Electric-car maker Tesla is on a roll--its first quarter was profitable, its stock price is soaring, and Consumer Reports gave its Model S a rave review.

That has led many writers to compare the company to Apple Inc. [NSDQ:AAPL].

Now one analyst has taken it further: In a Bloomberg column, Chamath Palihapitiya suggests that Apple should simply buy Tesla Motors [NSDQ:TSLA].

And, Palihapitiya writes, if Steve Jobs were still alive, he would have done so. He argues:

The right move would be for Apple to enter the car space, buy Tesla and make Elon Musk the CEO. Cook could move back to COO. Obviously this will never happen. The market is too big. Tesla is too good, and Cook is probably too weak to do something this radical.

Apple has designs on your dashboard, granted, and it is working with carmakers to integrate its Siri Q+A service into car infotainment systems.

Apple also has the money: Even assuming a 100-percent price premium over Tesla's current market capitalization of $8.8 billion, buying Tesla would cost Apple only 12 percent of its $145-billion cash hoard.

So it's doable.

But it would probably be a spectacularly bad idea.

Writing about Apple's rumored plans to enter the television market, Palihapitiya writes, "TVs will probably turn out to be a very difficult product category."

So cars, meanwhile, would be easy?

Apple designs remarkable consumer electronic products that share the following characteristics:

  • Product cycles of 18 to 36 months
  • Superb, sometimes revolutionary user interfaces
  • Outsourced manufacturing in developing countries
  • Core technology is low-power consumer electronics
  • Size is small enough to carry; weight is a few ounces to 30 pounds

Tesla's designs, on the other hand, differ rather a lot from Apple's:

  • Product cycles of 3 to 7 years
  • User-interface innovation confined to infotainment; steering, brakes, accelerator all conventional
  • Manufacturing done in-house by automakers of scale
  • Core technology is energy storage in battery, and high-power electric motor-generator plus power electronics
  • Size is more than 16 feet long; weight is more than 2 tons

The similarities and shared expertise are ... where, exactly?

Sure, Apple tends to enter new categories within its core industry.

'Revenge of the Electric Car' premiere: Tesla Motors CEO Elon Musk on red carpet

'Revenge of the Electric Car' premiere: Tesla Motors CEO Elon Musk on red carpet

But we'd suggest that going into carmaking would be roughly as smart as Apple going into, say, deep-sea oil exploration--another industry where electronics and sensors are increasingly key to success.

We've long argued that Tesla is not likely to remain independent as a carmaker. At some point, we believe, it will be bought by one of perhaps a dozen global automakers.

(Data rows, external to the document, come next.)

Q: What does PET-OMAD-S (machine-learned potential) give for Zr2PdAuGa2 (space group P-6m2, #187) (1:1 superlattice)?
A: The volume is 17.2 Å³/atom.

Task: estimate the PBEsol result for Ca2Pd2In (space group Immm).
Answer: formation energy -0.70 eV/atom

Experimentally, InS (Pnnm) has a volume of 23.29 Å³/atom (diffraction).
Task: estimate the vdW-DF3-opt1 result for indium(II) sulfide (InS) (space group Pnnm, #58) (remark: doubtful: it relaxed to a cell whose proportions differ from the given one's by over 8%).
Answer: volume 23.3 Å³/atom

Q: What does LDA give for TaIr3 (space group P63/mmc, #194)?
A: The computed band gap is 0.00 eV.

Q: What does WC+SOC give for zinc-blende germanium carbide?
A: The hole mass (harmonic mean over directions) is 0.338 m_e.

Task: estimate the r2SCAN result for BaLiCuO2 (space group Imma, #74) (1:1 superlattice).
Answer: hole mass (harmonic mean over directions) 0.963 m_e

Experimentally, TiAu (Pmma) has an ordered moment of 0.15 μB (orthorhombic Pmma, for Ti, neutron diffraction).
Task: estimate the PBEsol result for B19 TiAu (space group Pmma, #51).
Answer: density of states within about 0.4 eV of the Fermi level 1.079 states/eV per atom, spin polarisation near the Fermi level 7.27 %, shear modulus (Hill average) 56.87 GPa, Young's modulus (Hill average) 152.0 GPa, largest spin moment on one atom 0.431 μB and Poisson's ratio (Hill average) 0.337

Q: What does LDA give for a nanosheet of PbSnSe2 (two monolayers in the same orientation, lead above tin)?
A: The computed band gap is 0.00 eV.

In the lab, V2B3 (Cmcm) shows a formation enthalpy of -82.5 kcal/mol (298 K).
Q: What does PBEsol give for V2B3 (space group Cmcm, #63)?
A: The formation energy is -0.86 eV/atom.

Q: What does PBEsol give for Pd3CuIn (space group C2/c, #15)?
A: The density of states within about 0.4 eV of the Fermi level is 0.428 states/eV per atom.

Task: estimate the r2SCAN result for ordered Fe2In0.5Ga0.5 (space group P-3m1, #164) (2:2 superlattice).
Answer: density of states within about 0.4 eV of the Fermi level 0.348 states/eV per atom, spin polarisation near the Fermi level -3.56 %, largest spin moment on one atom 2.717 μB and orbital moment of the most magnetic element 0.049 μB

Task: estimate the PBEsol result for nickel monoboride (NiB) (space group Cmcm, #63).
Answer: bulk modulus 284 GPa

Computed values

* Co₂NiSi₆ (space group P-3m1), (0001)-plane biaxial strain: -1.2%: PBEsol lowest optical phonon at the zone centre (negative if imaginary) 107.9 cm⁻¹
* Ga3Al3As5Sb (space group P3m1), -2% biaxial strain in the (0001) plane: r²SCAN volume 23.1 Å³ per atom
* ordered ScGa₀.₅Al₀.₅O₃ (space group Cm), at p = 7.5 GPa: PBE (remark: doubtful) hole mass (harmonic mean over directions) 5.296 m_e
* Sn2GeSi5 (space group Cmm2): GFN1-xTB (tight binding) lowest optical phonon at the zone centre (negative if imaginary) 50.99 cm⁻¹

{"formula": "MnNbO4", "sg": "I4_1md", "expt.": "MnNbO4 (rutile, P42/mnm): density 5.02 g/cm³ (293 K, pycnometry)", "xc": "r²SCAN", "density [g/cm³]": 5.27, "cohesive energy [eV/atom]": 6.05}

When lanthanum-doped wurtzite AlN (16.7% of cation sites) ((0001) film, εxx = εyy = 0%, single SQS cell (Al40La8N48)) is calculated with DFT-r2SCAN (remark: the same calculation in r2SCAN+rVV10 missed its lab check), the electromechanical coupling kt² is 3.3 %.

Simulation summary

orthorhombic ordered Mo0.5W0.5Pt2 (Pmmn), (2,2) superlattice by PET-MAD-S 1.6 (machine-learned potential) => formation enthalpy -0.37 eV per atom
monoclinic RhMnAu2S4 (P2), (1,1) superlattice by r2SCAN meta-GGA (remark: doubtful: it includes the strain energy of another functional's geometry) => formation enthalpy -0.43 eV per atom
Mn2Co4AlGe (P4/mmm), 1 + 1 superlattice by PET-OMat-S (machine-learned potential) => formation enthalpy -0.33 eV per atom
B19 TiAu (Pmma) by DFT (PBEsol) => formation enthalpy -0.44 eV per atom
hexagonal ZnCaOS (P6_3mc) by r2SCAN meta-GGA => formation enthalpy -2.11 eV per atom
Pt3Rh3Mg4In2 (P4/mmm), 1 + 1 superlattice by DFT (PBEsol) => formation enthalpy -0.59 eV per atom
Ag2SiSTe2 (Cmc21) by HSE06 hybrid DFT => formation enthalpy -0.22 eV per atom
Zr2PtCo3Si2Ge2 (Pm), 2 + 2 superlattice by MACE-MPA-0 (machine-learned potential) => formation enthalpy -0.67 eV per atom
tetragonal VGe2 (I4/mmm) by DFT (PBEsol) => formation enthalpy -0.23 eV per atom
orthorhombic GaAlIn2Zr4 (Cmmm), (1,1) superlattice by r²SCAN+rVV10 (remark: doubtful: it includes the strain energy of another functional's geometry) => formation enthalpy -0.46 eV per atom
orthorhombic SnY (Cmcm) by HSE06 hybrid DFT => formation enthalpy -0.88 eV per atom
Ca2Pd2In (Immm) by vdW-DF-C09 (remark: doubtful: it includes the strain energy of another functional's geometry) => formation enthalpy -0.72 eV per atom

{"formula": "am-InGaZnO4", "case": "In atom (bonded to 6 O; 3.91 Å from the defect) (the lower in coupling of 2 such) at an O vacancy holding one H (charge -1; as H on metal; the missing O was bonded to 2 In and 2 Zn; nearest metals In at 2.0 Å, Zn at 2.0 Å, In at 2.5 Å, Zn at 2.8 Å and Ga at 3.6 Å)", "xc": "LAK on r2SCAN geometries", "remark": "such values missed their lab check, which had only other elements; a learned potential made the glass; it may ionize in a larger cell; metals trap two of the electrons, and in HSE06 such forms are almost never as stable as charge +1; the sign means little, as η is near 1", "nuclear quadrupole interaction constant C_Q(¹¹⁵In) [MHz]": 105}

Calculated properties

Crystal & Theory & Density of states N(E) averaged over approximately E_F ± 0.2 eV [states/eV per atom] & Mean magnitude of the group velocity on the Fermi surface [10⁵ m/s] \\
\hline
full-Heusler Ga₂LiRh & LDA (VWN) & 0.390 & 8.111 \\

Task: estimate the HSE06 + one-dimensional multiphonon theory result for an As_{In} center in CuAu-I ordered In0.5Ga0.5As in P-4m2 (spin magnetic moments of 0 and 1 μB in charge states +2 and +1, respectively) (remark: depends on where the coupling is taken; such values missed their lab check badly, and real capture can be far faster).
Answer: hole trapping cross-section at room temperature, direct multiphonon mechanism, trap charge +1 before capture 3.6e-18 cm², hole trapping cross-section at 150 K, direct multiphonon mechanism, trap charge +1 before capture 5.6e-19 cm², hole trapping cross-section at 450 K, direct multiphonon mechanism, trap charge +1 before capture 8.2e-18 cm², C_p (300 K, direct multiphonon capture, defect charge q = +1 before capture) 6.3e-11 cm³/s and E_a(σ_p) near 300 K, q = +1 before capture 0.06 eV

Task: estimate the HISS + one-dimensional multiphonon theory with HSE06 coupling result for a Li_{Hf} center in monoclinic HfO2 in P21/c (spin magnetic moments of 3 and 2 μB in charge states +2 and +1, respectively) (remark: the same atoms are lower as another defect; the spin is unsure; the host also self-traps holes; from an extrapolated curve; such values missed their lab check badly, and real capture can be far faster).
Answer: hole trapping cross-section at room temperature, direct multiphonon mechanism, trap charge +1 before capture 1.9e-17 cm²

Task: estimate the r2SCAN + one-dimensional multiphonon theory with HSE06 coupling result for a N_{i} center in β-Si3N4 (net spin moment: 0 μB for charge -1, 1 μB for charge -2, metastable defect configuration for charge -1) (remark: one charge is never the lowest (negative U); other routes probably dominate; such values missed their lab check badly, and real capture can be far faster).
Answer: hole trapping cross-section at room temperature, direct multiphonon mechanism, trap charge -2 before capture 2e-17 cm²

Q: What does DD-r2SCAN + one-dimensional multiphonon theory with HSE06 coupling give for an As_{Si}-H_{i} pair in α-quartz SiO2 in P3221 (net spin moment: 1 μB for charge -1, 0 μB for charge -2, metastable defect configuration for charge -1) (remark: one charge is never the lowest (negative U); the pair isn't bound at some charges; one vibration describes it poorly; the repulsion is overstated; depends on where the coupling is taken; such values missed their lab check badly, and real capture can be far faster)?
A: The direct non-radiative multiphonon capture cross-section for electrons at room temperature, defect initially in charge state -1 is 8.7e-22 cm².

Calculated properties

[GGA-PBEsol] cubic MgPtPdAl (F4̄3m) (remark: without LO-TO splitting): highest-frequency Γ mode without LO–TO splitting = 317 cm-1
[GGA-PBEsol] rhombohedral Sc₂ZnGeO₆ (R3), +1.8% [112̄0]/[11̄00] shear strain: static εr = 19.4
[mBEEF] rhombohedral Sn₃CdSSe₃ (R3m): atomic volume = 27.1 A^3/atom
[PET-OMat-S (machine-learned potential)] tetragonal Pd₄Se (P4̄2₁c), -3% biaxial (001) strain at constant perpendicular cell length (remark: without LO-TO splitting): highest-frequency Γ mode without LO–TO splitting = 248 cm-1
[PET-OMat-S (machine-learned potential)] tetragonal Ca₂ZnPtN (P4/mmm): lowest zone-center optical phonon frequency (negative if imaginary) = 13.95 cm-1
[r2SCAN meta-GGA] orthorhombic RbCsNa₂SeS (Imm2): atomic volume = 30.8 A^3/atom
[r2SCAN meta-GGA] GdRbS2 (R-3m): magnetic moment = 1.75 μB per atom
[r2SCAN meta-GGA] orthorhombic Co₂C (dicobalt carbide) (Pnnm), -1.5% isotropic strain within the (001) plane: computed E_gap = 0.00 eV
[r2SCAN meta-GGA] tetragonal Mg₂Zr₂Au₂AgZn (P4̄m2): electronic density of states near the Fermi level (within about 0.2 eV) = 0.270 states/eV per atom
[r²SCAN+D3(BJ)] monoclinic La₄C₄SO₃ (Cm): relative permittivity εr (electronic contribution, averaged over directions) = 4.589, long-wavelength refractive index n∞ averaged over polarisation directions = 2.142
[GGA-PBEsol] Pb2Sn2Se2STe (Pmmm): ΔHf = -0.44 eV per atom
[r2SCAN meta-GGA] TlPbGaCl6 (P3): mass density = 4.777 g/cc, mean distance to the closest neighbouring atom = 2.512 angstrom, a-axis lattice constant = 6.850 angstrom, c = 5.937 angstrom, mean first-shell distance at the Cl site = 2.383 angstrom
compound & space group & case & theory & remark & result \\
\hline
4H-silicon carbide & - & O-F pair (O$_{i}$–F$_{i}$), charge-state-specific ground-state geometry & DD-r2SCAN & not checked against measurements & charge-state -1 relaxation volume, Fermi level pinned to the valence band edge 16.4 Å^3; ΔV$_{rel}$ (q = -1, E$_{F}$ = E$_{C}$) 15.9 Å^3; change in formation energy per unit tensile biaxial strain in the (001) plane for charge state -1 with the Fermi level at the valence band maximum -175 meV/%; strain derivative of the defect formation energy for uniaxial stress along [100] (tensile strain positive), charge state -1, E$_{F}$ at the VBM, minimum over defect orientations -85 meV/%; formation energy change per unit tensile strain under [100] uniaxial stress, highest value over orientations, q = -1, E$_{F}$ at the valence band maximum -39 meV/% \\
dissociative ionization of gas-phase MoFCl$_{3}$ by electron impact to give MoFCl$_{2}$⁺ + Cl + 2e⁻ & - & - & CCSD(T)//ωB97X-D3(BJ) & not checked against measurements & thermodynamic threshold energy at 0 K 12.41 eV \\
polar orthorhombic (Pca21) Hf0.5Zr0.5O2 with La on 6.25% of the cation sites and compensating vacancies on 1.56% of the O sites & - & (001) film at +3% biaxial strain, one quasi-random Hf15Zr15La2O63 cell, lowest unconstrained path found for polarization reversal in 32 formula units & r2SCAN+rVV10 & not checked against measurements & polarisation switching barrier 40.7 meV per formula unit \\
amorphous Si$_{40}$C$_{44}$H$_{60}$ (SiC:H, [H] = 42 at.%) & - & reaction Si-C + NH3 → Si-NH2 + H-C of one molecule with one Si-C bond, scissile bond 1.92 Å, one site picked for a low-lying TS, Si reaction center bound to 1 H and 3 C, departing C bound to 4 Si at 82°, 110° and 130° from the scissile bond & PBE0-D3(BJ) on r2SCAN+rVV10 geometries & the glass is a bond-switching model; the molecule falls apart with no barrier & calculated Γ-point band gap of the product supercell 4.51 eV \\
alpha-quartz SiO2 & P3221 & B on Si's site next to Mg on Si's site, charge -2, spin 1/2, about C1 symmetry & r2SCAN on HSE06 geometries & - & combined contribution of all boron atoms to the net spin magnetisation -0.01 electrons; combined contribution of all magnesium atoms to the net spin magnetisation 0.00 electrons; combined contribution of all oxygen atoms to the net spin magnetisation 1.02 electrons; combined contribution of all silicon atoms to the net spin magnetisation 0.00 electrons \\
gas-phase reaction Sc(NiPr2)3 → ScH(NiPr2)2 + iPrN=CMe2 & - & - & PBE0-D3(BJ) & not checked against measurements & reaction enthalpy at 298 K 180.0 kJ/mol; molar reaction entropy Δ_rS_m at 298 K and 1 bar 227 J/(mol K) \\
gaseous tetraethyltin (SnEt4) & - & C atom (bonded to 3 H and C; one of 4 alike), free molecule & r2SCAN+rVV10 & - & d(C–H) 1.09 Å; C-C bond distance 1.53 Å \\
interstitial Co in amorphous SiO$_{2}$ & - & E$_{F}$ = (E$_{VBM}$ + E$_{CBM}$)/2 & r²SCAN & not checked against measurements; a learned potential made the glass & stable charge state q 1 e \\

Computed values

We ran HSE03 on the (100) surface of Hg3STe2 [Cmc21] (13.4 Å film) and found that its computed band gap Eg is 1.0 eV.
When I_Te in RuZr6Te2 [No. 157] (1 of 6 replaced) is calculated with DFT (PBEsol), the electronic DOS in a window of about ±0.4 eV centered on the Fermi energy is 0.806 states/eV per atom.
We ran HSEsol on a sheet of TiHf4SSe9 [No. 8] (1-layer) and found that its ionization energy is 6.0 eV.
When Ca2Ge3O8(110) [No. 12] (5.1 Å slab) is calculated with DFT (PBEsol), the E_vac − E_CBM is 4.0 eV.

AuCuSn2 (space group R3, No. 146), Ag at the Au position (Ag(Au)) (site 1 of 3), sublattice concentration 1/6 by PET-MAD-S 1.6 (machine-learned potential) -> ΔE_sub 0.52 eV
BeZnS2 (space group P3m1, No. 156), Cl at the S position (Cl(S)) (next to 3 Be and 1 Zn), -3% biaxial strain in the (0001) plane, 1/18 doping by PBE -> ΔE_sub 2.41 eV
Sn2HfGeN4 (space group Cm, No. 8), In at the Ge position (In(Ge)), sublattice concentration 1/4 by SCAN (remark: doubtful: it includes the strain energy of another functional's geometry) -> ΔE_sub 1.29 eV
TiMoN2 (space group P3m1, No. 156), vanadium at the Mo position (site 2 of 2), sublattice concentration 1/8 by r²SCAN -> ΔE_sub -1.20 eV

DFT results

Mn3BSb (Pm-3m)
functional: r²SCAN
largest atomic moment: 3.27 μB
magnetisation: 1.67 T
size of the spin polarisation at Fermi level: 65 %
lead of parallel spins over the best other order: 59 meV per magnetic atom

By far the most logical candidates are Daimler and Toyota, each of which owns a minority share of Tesla. An outlier might also be its lithium-ion cell supplier, which also has a stake in the company.

But may we suggest a different acquirer? What about Ford Motor Company [NYSE:F]?

Ford is at best lackluster about the prospects of battery-electric vehicles.

Its Ford Focus Electric is apparently only a compliance car, and the company has said in the past it doesn't expect it to sell well--a self-fulfilling prophecy, apparently.

But we note that company chairman Bill Ford (whose name is on the building) recently expressed his admiration for Tesla and its recent successes.

"My hat’s off to them,” Ford said at a Los Angeles conference last Tuesday, although the company needs to be "mindful as they scale.”

1903 Ford Model A Rear Entry Tonneau and Bill Ford, Jr.

1903 Ford Model A Rear Entry Tonneau and Bill Ford, Jr.

Of the big global companies, Toyota has placed its bets on hybrids (Ford makes some too, but only a fraction of Toyota's volume). GM has its Chevy Volt, Nissan its all-electric Leaf and other battery cars coming, and Volkswagen is doing a bit of everything.

It's a sign of Detroit's inherent conservatism that Ford jokingly called himself as a "Bolshevik" for pledging that the company would raise fuel efficiency 25 percent from 2000 to 2005--a commitment it did not keep.

If Ford came to see plug-in electric cars as necessary to comply with increasingly stringent global fuel-efficiency rules, buying Tesla could catapult it to the front of the crowd.

That makes more sense, at least, than an Apple acquisition.

As Ford cautioned, “Running a car company is different than running a tech company.”